A distinct call heard in the mist had me quickly searching around and I managed to just about see a ring ouzel flying in to a hawthorn bush before 3 flew out of it and off in to the mist - not great views but a year tick none the less (number 199). Walking further up the valley and the distinct call was heard again and 6 ring ouzels were seen flying up over the bracken before landing in a tree on the hillside. Eventually 2 birds flew down towards the footpath, a male and a juvenile, giving some nice views as they fed on hawthorn haws before flying back up the hillside. The birds were very mobile and flighty and vocal and joined by a few redwings and blackbirds, the most I saw at any one time were 6 but there must have been more than this present with at least 2 juveniles. Lovely birds and the most I have seen together despite the poor visibility although annoyingly the weather cleared by the time we got back to the car. 


 
Ring Ouzel, Avon Dam - photo courtesy of Devon Birds Website ( I forgot my camera!)

Saturday 1st November and I headed off to Hayle in Cornwall on the train (half the price on a Saturday compared to a week day ticket). The viaduct at Hayle is being closed for maintenance work on the 8th to 23rd November and travelling arrangements will be a lot more complicated with trains stopping and starting at Truro and so it seemed a good day to go and have a look for the recently reported lesser yellowlegs. It arrived after my visit on the 16th October (when I saw the whooper swan), having arrived after the remnants of Hurricane Gonzales swept across the Atlantic on the 20th.

It has been showing on Copperhouse Creek in Hayle, somewhere I haven't visited for ages as I usually visit the Carnsew Pool, Ryans Field and the Hayle Estuary when I go birding here.
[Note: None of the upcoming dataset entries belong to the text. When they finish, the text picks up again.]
N 9.003 11.317 -5.404
N 5.299 13.398 -5.409
N 1.203 15.566 -5.404
N 8.96 15.564 -5.406
N 5.123 18.028 -5.406
N 9.175 20.119 -5.406
N -1.162 2.618 -4.091
N -1.028 6.41 -4.091
N 2.729 9.355 -4.091
N 6.038 11.113 -4.091
N 2.861 13.1 -4.091
N 6.591 16.045 -4.09
N 2.189 17.826 -4.091
N 9.943 17.827 -4.091
N 6.723 19.839 -4.091
Si 2.247 6.131 -3.979
N 3.877 6.716 -3.979
Si 4.19 8.417 -3.979
Si 1.318 12.305 -3.979
Si 9.071 12.308 -3.979
Si 6.121 12.848 -3.979
N 0.001 13.426 -3.979
N 7.75 13.427 -3.979
Si 0.31 15.13 -3.979
Si 8.066 15.13 -3.982
Si 5.193 19.02 -3.982
Si 9.998 19.562 -3.982
N 0.005 8.953 -3.127
N 7.749 8.956 -3.127
N 3.875 15.661 -3.127
Si -0.217 7.264 -2.818
Si 7.531 7.269 -2.818
Si 1.574 9.609 -2.813
Si 9.322 9.608 -2.817
Si 6.395 9.987 -2.813
Si 3.658 13.973 -2.813
Si 5.444 16.316 -2.817
Si 2.523 16.697 -2.817
Si 10.281 16.698 -2.817
N 1.426 6.739 -2.598
N 5.12 8.825 -2.594
N 1.206 11.295 -2.594
N 8.956 11.294 -2.597
N 5.302 13.45 -2.594
N 1.247 15.537 -2.597
N 8.997 15.544 -2.595
N 5.087 18.006 -2.595
N 9.173 20.162 -2.595
N 2.714 4.093 -1.286
N 6.724 7.021 -1.277
N 2.19 9.03 -1.282
N 9.94 9.031 -1.286
N 6.589 10.809 -1.282
N 2.85 13.73 -1.282
N 10.604 13.732 -1.286
N 6.063 15.741 -1.276
N 10.47 17.523 -1.277
Si 4.179 5.014 -1.182
N 3.873 6.714 -1.167
Si 2.243 7.296 -1.171
Si 10.005 7.302 -1.182
Si 5.187 7.835 -1.172
Si 0.316 11.732 -1.172
Si 8.064 11.722 -1.171
N 0.001 13.431 -1.168
N 7.754 13.425 -1.167
Si 6.126 14.002 -1.172
Si 9.073 14.54 -1.182
Si 1.321 14.551 -1.171
N 0 4.476 -0.311
N 3.876 11.19 -0.312
N 7.752 17.904 -0.28
Si 1.572 3.823 -0.008
Si 7.543 6.177 -0.015
Si 2.523 10.155 -0.004
Si 10.277 10.154 -0.008
Si 5.448 10.536 -0.004
Si 3.657 12.878 -0.005
Si 11.408 12.878 -0.008
Si 6.383 16.872 -0.015
Si 9.33 17.234 -0.015
Relaxed point defects in H3Al29In6P36 (P3m1)

Each is one defect in a periodic cell, named by the atoms that it adds and removes. Nearby atoms may have rearranged, and its site needn't be the most stable one. Unless it was free, the lattice is the bulk crystal's, which may come from another functional.

One P vacancy (Al29H3In6P35, charge +3), loosely relaxed in r2SCAN:
73
Lattice="-5.8854 -10.1938 0 -11.7708 0 0 0 0 -12.8643" pbc="T T T"
Al -9.887 -10.152 -12.841
Al -7.925 -6.764 -12.826
Al -9.786 -3.614 -12.85
P -7.844 -6.957 -10.454
P -15.62 -6.774 -10.512
P -11.688 -6.807 -10.536
P -13.672 -3.559 -10.513
P -9.661 -3.637 -10.509
P -5.858 -3.507 -10.513
In -8.735 -1.166 -10.473
P -3.978 0 -10.463
Al -7.76 -4.721 -9.659
Al -11.703 -4.542 -9.664
Al -3.895 -4.546 -9.661
Al -5.793 -1.307 -9.658
Al -9.821 -7.968 -9.625
In -5.758 -8.106 -9.455
Al -13.662 -7.429 -9.527
In -1.832 -1.239 -9.515
P -10.952 -0.449 -9.428
P -10.129 -0.953 -7.38
P -9.88 -7.899 -7.261
P -13.794 -7.846 -7.254
P -11.848 -4.516 -7.295
P -7.916 -4.478 -7.295
P -3.992 -4.478 -7.284
P -6.031 -1.113 -7.307
P -5.984 -7.814 -6.969
P -2.093 -1.099 -7.018
Al -13.883 -10.132 -6.597
Al -9.917 -3.339 -6.609
Al -9.977 -10.137 -6.459
Al -5.965 -3.382 -6.471
Al -11.798 -6.757 -6.444
Al -7.989 -6.698 -6.423
Al -3.983 -6.698 -6.416
Al -2.03 -3.409 -6.444
Al -6.07 -10.078 -6.272
P -13.705 -10.118 -4.179
P -9.848 -3.496 -4.185
P -10.007 -10.084 -4.09
P -11.818 -6.782 -4.058
P -15.623 -6.716 -4.063
P -8.062 -6.694 -4.064
P -13.757 -3.542 -4.086
P -5.914 -3.392 -4.066
P -5.974 -10.168 -3.949
Al -13.738 -7.899 -3.298
Al -11.785 -4.554 -3.287
Al -7.89 -4.497 -3.291
Al -3.946 -4.519 -3.255
In -9.805 -1.169 -3.28
In -2.14 -1.186 -3.254
Al -5.946 -1.127 -3.326
Al -9.908 -7.887 -3.227
In -5.963 -7.793 -3.246
P -13.732 -7.913 -0.854
P -7.822 -4.551 -0.879
P -11.77 -4.543 -0.88
P -3.924 -4.524 -0.857
P -5.842 -1.188 -0.879
P -9.815 -7.935 -0.829
P -5.893 -7.696 -0.711
P -9.628 -1.293 -0.656
P -2.165 -1.25 -0.713
Al -13.606 -10.173 -0.325
H -5.873 -9.037 -0.255
H -0.994 -0.578 -0.304
H -10.719 -0.507 -0.218
Al -11.756 -6.792 -0.078
Al -15.636 -6.73 -0.014
Al -13.732 -3.5 -0.012
Al -5.885 -3.448 -0.039

One P vacancy (Al29H3In6P35, charge -1), loosely relaxed in r2SCAN:
73
Lattice="-5.8854 -10.1938 0 -11.7708 0 0 0 0 -12.8643" pbc="T T T"
Al -9.922 -10.149 -12.84
Al -15.636 -6.724 -12.829
Al -7.93 -6.704 -12.825
Al -13.752 -3.47 -12.847
P -11.766 -0.017 -10.756
P -13.626 -10.143 -10.56
P -9.791 -3.537 -10.556
P -9.885 -10.127 -10.46
P -11.778 -6.799 -10.489
P -13.716 -3.512 -10.464
P -5.857 -3.405 -10.462
P -15.609 -6.76 -10.449
P -7.933 -6.758 -10.447
Al -13.694 -7.925 -9.686
Al -9.85 -7.899 -9.659
Al -11.75 -4.574 -9.686
Al -7.829 -4.536 -9.684
In -9.825 -1.136 -9.73
Al -5.875 -1.128 -9.688
In -5.879 -8.044 -9.57
Al -3.894 -4.548 -9.631
In -1.883 -1.106 -9.59
P -13.703 -7.941 -7.284
P -9.789 -7.925 -7.263
P -7.76 -4.588 -7.285
P -11.735 -4.541 -7.284
P -5.791 -1.162 -7.285
P -3.88 -4.555 -7.221
P -9.622 -1.242 -7.214
P -5.841 -8.048 -6.975
P -1.849 -1.122 -7.002
Al -11.762 -6.798 -6.472
Al -9.731 -3.513 -6.469
Al -7.721 -0.002 -6.474
Al -9.774 -10.172 -6.431
Al -15.652 -6.826 -6.395
Al -7.838 -6.823 -6.409
Al -13.685 -3.425 -6.4
Al -5.844 -3.414 -6.449
Al -11.507 -0.185 -6.268
P -13.658 -10.124 -4.105
P -9.966 -10.068 -4.07
P -11.872 -6.75 -4.071
P -8.035 -6.703 -4.051
P -9.812 -3.543 -4.108
P -3.964 -6.842 -4.012
P -5.877 -3.395 -4.043
P -1.93 -3.339 -4.018
In -10.146 -0.983 -3.821
Al -11.792 -4.528 -3.257
In -6.167 -8.258 -3.19
Al -13.761 -7.912 -3.249
Al -9.943 -7.843 -3.246
Al -7.849 -4.506 -3.243
Al -3.913 -4.527 -3.234
Al -5.914 -1.132 -3.246
In -1.79 -0.702 -3.214
P -9.722 -1.187 -1.022
P -13.738 -7.908 -0.84
P -9.827 -7.903 -0.83
P -11.781 -4.53 -0.844
P -7.837 -4.496 -0.846
P -3.935 -4.513 -0.828
P -5.908 -1.141 -0.847
P -5.902 -7.671 -0.691
P -2.169 -1.216 -0.705
H -10.783 -0.569 -0.302
Al -13.734 -10.184 -0.088
Al -9.809 -3.406 -0.084
H -5.91 -8.924 -0.019
Al -11.781 -6.786 -0.025
Al -5.887 -3.389 -0.005
H -1.112 -0.576 -0.003

One P vacancy (Al29H3In6P35, charge -3), loosely relaxed in r2SCAN:
73
Lattice="-5.8854 -10.1938 0 -11.7708 0 0 0 0 -12.8643" pbc="T T T"
Al -9.934 -10.169 -12.81
Al -13.774 -3.518 -12.812
H -1.162 -0.678 -12.758
P -17.644 -10.186 -10.764
P -13.62 -10.128 -10.517
P -11.767 -6.792 -10.487
P -15.584 -6.732 -10.526
P -7.94 -6.732 -10.523
P -9.799 -3.509 -10.519
P -5.853 -3.379 -10.466
P -9.884 -10.114 -10.429
P -13.702 -3.5 -10.433
In -5.87 -7.969 -9.658
Al -13.694 -7.904 -9.683
Al -9.834 -7.884 -9.656
Al -11.746 -4.573 -9.658
Al -7.829 -4.52 -9.7
In -9.839 -1.096 -9.652
Al -3.891 -4.534 -9.647
Al -5.872 -1.103 -9.642
In -1.861 -1.073 -9.544
P -13.705 -7.91 -7.283
P -9.78 -7.901 -7.26
P -11.734 -4.512 -7.262
P -7.797 -4.492 -7.305
P -3.867 -4.466 -7.246
P -5.81 -1.111 -7.244
P -5.842 -7.868 -7.137
P -9.751 -1.111 -7.126
P -1.812 -1.04 -6.961
Al -11.755 -6.781 -6.456
Al -13.666 -10.175 -6.423
Al -9.753 -10.158 -6.374
Al -15.646 -6.739 -6.431
Al -7.844 -6.734 -6.444
Al -13.672 -3.358 -6.378
Al -9.761 -3.413 -6.437
Al -5.853 -3.375 -6.445
Al -17.461 -10.062 -6.07
P -13.747 -10.187 -4.058
P -15.703 -6.817 -4.065
P -11.846 -6.835 -4.058
P -8.035 -6.686 -4.096
P -9.813 -3.604 -4.088
P -9.848 -10.156 -4.01
P -13.722 -3.444 -4.013
P -5.878 -3.391 -4.04
In -6.15 -8.431 -3.668
In -10.367 -1.094 -3.64
Al -13.781 -7.955 -3.279
Al -9.883 -7.908 -3.27
Al -11.793 -4.601 -3.269
Al -3.911 -4.568 -3.265
Al -7.845 -4.524 -3.258
Al -5.91 -1.095 -3.267
In -1.553 -0.891 -3.076
P -13.733 -7.933 -0.85
P -5.902 -7.763 -0.929
P -7.827 -4.523 -0.854
P -9.658 -1.235 -0.911
P -9.823 -7.932 -0.838
P -11.777 -4.537 -0.836
P -3.947 -4.548 -0.842
P -5.908 -1.148 -0.844
P -2.231 -1.287 -0.612
H -5.92 -9.001 -0.235
H -10.745 -0.64 -0.214
Al -11.776 -6.797 -0.036
Al -7.869 -6.766 -0.05
Al -3.923 -6.787 -0.049
Al -9.786 -3.435 -0.043
Al -5.883 -3.397 -0.018
Al -7.829 -0.008 -0.039

One P vacancy (Al29H3In6P35, charge -5), loosely relaxed in r2SCAN:
73
Lattice="-5.8854 -10.1938 0 -11.7708 0 0 0 0 -12.8643" pbc="T T T"
P -0.022 -0.009 -10.759
P -13.645 -10.121 -10.496
P -9.921 -10.115 -10.484
P -15.591 -6.753 -10.5
P -11.77 -6.797 -10.491
P -7.962 -6.734 -10.488
P -13.719 -3.535 -10.494
P -9.819 -3.523 -10.492
P -5.881 -3.392 -10.474
Al -13.69 -7.901 -9.663
Al -9.849 -7.9 -9.651
Al -11.765 -4.582 -9.657
Al -7.856 -4.529 -9.66
Al -3.91 -4.545 -9.664
Al -5.894 -1.107 -9.659
In -5.893 -7.995 -9.61
In -9.874 -1.1 -9.602
In -1.93 -1.119 -9.593
P -13.711 -7.913 -7.267
P -9.795 -7.913 -7.256
P -11.756 -4.519 -7.262
P -7.836 -4.508 -7.266
P -3.92 -4.51 -7.27
P -5.876 -1.129 -7.265
P -5.873 -7.949 -7.083
P -9.844 -1.087 -7.068
P -1.912 -1.102 -7.058
Al -13.718 -10.185 -6.404
Al -9.81 -10.186 -6.399
Al -11.757 -6.782 -6.436
Al -7.838 -6.767 -6.399
Al -3.912 -6.774 -6.417
Al -13.728 -3.397 -6.402
Al -9.795 -3.383 -6.393
Al -5.88 -3.387 -6.44
Al -5.891 -10.168 -5.904
P -13.677 -10.152 -4.057
P -9.9 -10.136 -4.051
P -15.63 -6.769 -4.071
P -7.925 -6.742 -4.051
P -13.731 -3.518 -4.058
P -11.769 -6.796 -4.04
P -9.813 -3.469 -4.042
P -5.886 -3.395 -4.036
In -5.931 -8.495 -3.512
In -10.329 -0.863 -3.483
In -1.524 -0.881 -3.45
Al -13.719 -7.92 -3.291
Al -9.817 -7.914 -3.28
Al -3.897 -4.571 -3.289
Al -11.761 -4.548 -3.283
Al -7.884 -4.541 -3.288
Al -5.9 -1.083 -3.286
P -7.826 -4.528 -0.861
P -3.934 -4.529 -0.859
P -5.883 -1.151 -0.855
P -13.721 -7.925 -0.845
P -9.798 -7.928 -0.839
P -5.879 -7.683 -0.847
P -11.758 -4.527 -0.841
P -9.581 -1.263 -0.823
P -2.192 -1.268 -0.806
H -5.864 -8.941 -0.197
H -10.665 -0.634 -0.148
H -1.102 -0.648 -0.137
Al -11.761 -6.793 -0.049
Al -7.86 -6.746 -0.007
Al -3.897 -6.748 -0.016
Al -13.764 -3.461 -0.008
Al -9.763 -3.447 -0.007
Al -5.885 -3.404 -0.034
Al -7.785 -0.004 -0.012
Al -3.991 -0.001 -0.001

One P vacancy (Al29H3In6P35, charge +2, atomic moments summing to 0.4 μB), loosely relaxed in r2SCAN:
73
Lattice="-5.8854 -10.1938 0 -11.7708 0 0 0 0 -12.8643" pbc="T T T"
Al -9.937 -10.169 -12.832
Al -7.922 -6.775 -12.826
P -7.842 -6.943 -10.452
P -15.605 -6.777 -10.52
P -11.675 -6.787 -10.542
P -13.655 -3.555 -10.518
P -9.634 -3.538 -10.53
P -5.834 -3.499 -10.502
In -8.598 -0.999 -10.454
P -4.007 -0.008 -10.448
Al -7.761 -4.685 -9.682
Al -11.659 -4.509 -9.688
Al -3.882 -4.548 -9.666
Al -9.817 -7.97 -9.633
Al -5.848 -1.3 -9.594
In -5.748 -8.113 -9.459
Al -13.647 -7.455 -9.546
In -1.831 -1.223 -9.53
P -10.891 -0.458 -9.415
P -10.122 -0.949 -7.352
P -13.781 -7.863 -7.265
P -9.87 -7.904 -7.261
P -11.835 -4.519 -7.312
P -7.904 -4.471 -7.307
P -3.979 -4.486 -7.283
P -5.99 -1.131 -7.245
P -5.98 -7.805 -6.972
P -2.086 -1.099 -7.026
Al -13.859 -10.151 -6.587
Al -9.907 -3.343 -6.615
Al -11.793 -6.762 -6.451
Al -2.017 -3.41 -6.454
Al -9.962 -10.14 -6.43
Al -7.986 -6.687 -6.428
Al -3.969 -6.709 -6.423
Al -5.95 -3.393 -6.45
Al -6.071 -10.072 -6.281
P -13.725 -10.127 -4.186
P -9.852 -3.517 -4.209
P -10.027 -10.087 -4.067
P -11.829 -6.795 -4.062
P -15.618 -6.722 -4.069
P -8.062 -6.696 -4.066
P -13.756 -3.542 -4.093
P -6.006 -10.162 -3.968
P -5.917 -3.396 -4.048
Al -13.746 -7.92 -3.282
Al -11.785 -4.564 -3.292
Al -7.895 -4.5 -3.283
Al -3.945 -4.525 -3.253
In -9.843 -1.181 -3.321
Al -5.98 -1.123 -3.291
Al -9.91 -7.888 -3.222
In -5.959 -7.795 -3.244
In -2.156 -1.187 -3.247
P -13.738 -7.942 -0.863
P -11.763 -4.555 -0.884
P -7.815 -4.565 -0.875
P -3.927 -4.516 -0.856
P -5.915 -1.162 -0.857
P -9.817 -7.945 -0.824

I soon found it on the incoming tide feeding with a redshank but by the time I had got my telescope set up it had flown off! I soon refound it feeding with a group of around 20 redshanks when it was surprisingly easy to lose sight of despite its smaller size, more delicate and tapered build and obviously yellow legs - my third lesser yellowlegs and year tick number 200. I had some nice scope views but with the distance and light my photos weren't that great.

 Lesser Yellowlegs (centre), Copperhouse Creek
 Lesser Yellowlegs (left)
 Lesser Yellowlegs (upper right)
 Lesser Yellowlegs (upper middle)
Lesser Yellowlegs (right)

With the tide coming in and rain forecasted for later in the day I headed off to Penzance on the train for a look around. I walked out along the seawall path which has now reopened to have a look around the Sainsburys area for the rose coloured starling but drew a blank despite it being seen daily since my visit on the 16th. I had a scan offshore in the strengthening wind and there were large numbers of gannets diving for fish, mostly adults and with a few birds quite close to shore. A few kittiwakes were also seen with herring and great black backed gulls and a Sandwich tern. A nice surprise was a male eider, presumably the male that over wintered last year, and a female common scoter with both birds close to shore and enjoying the more sheltered waters provided by the harbour quay.

Heading home and the train was delayed due to a technical fault and it was also busy with lots of families heading home after spending half term in Cornwall but at least I arrived home before the rain did.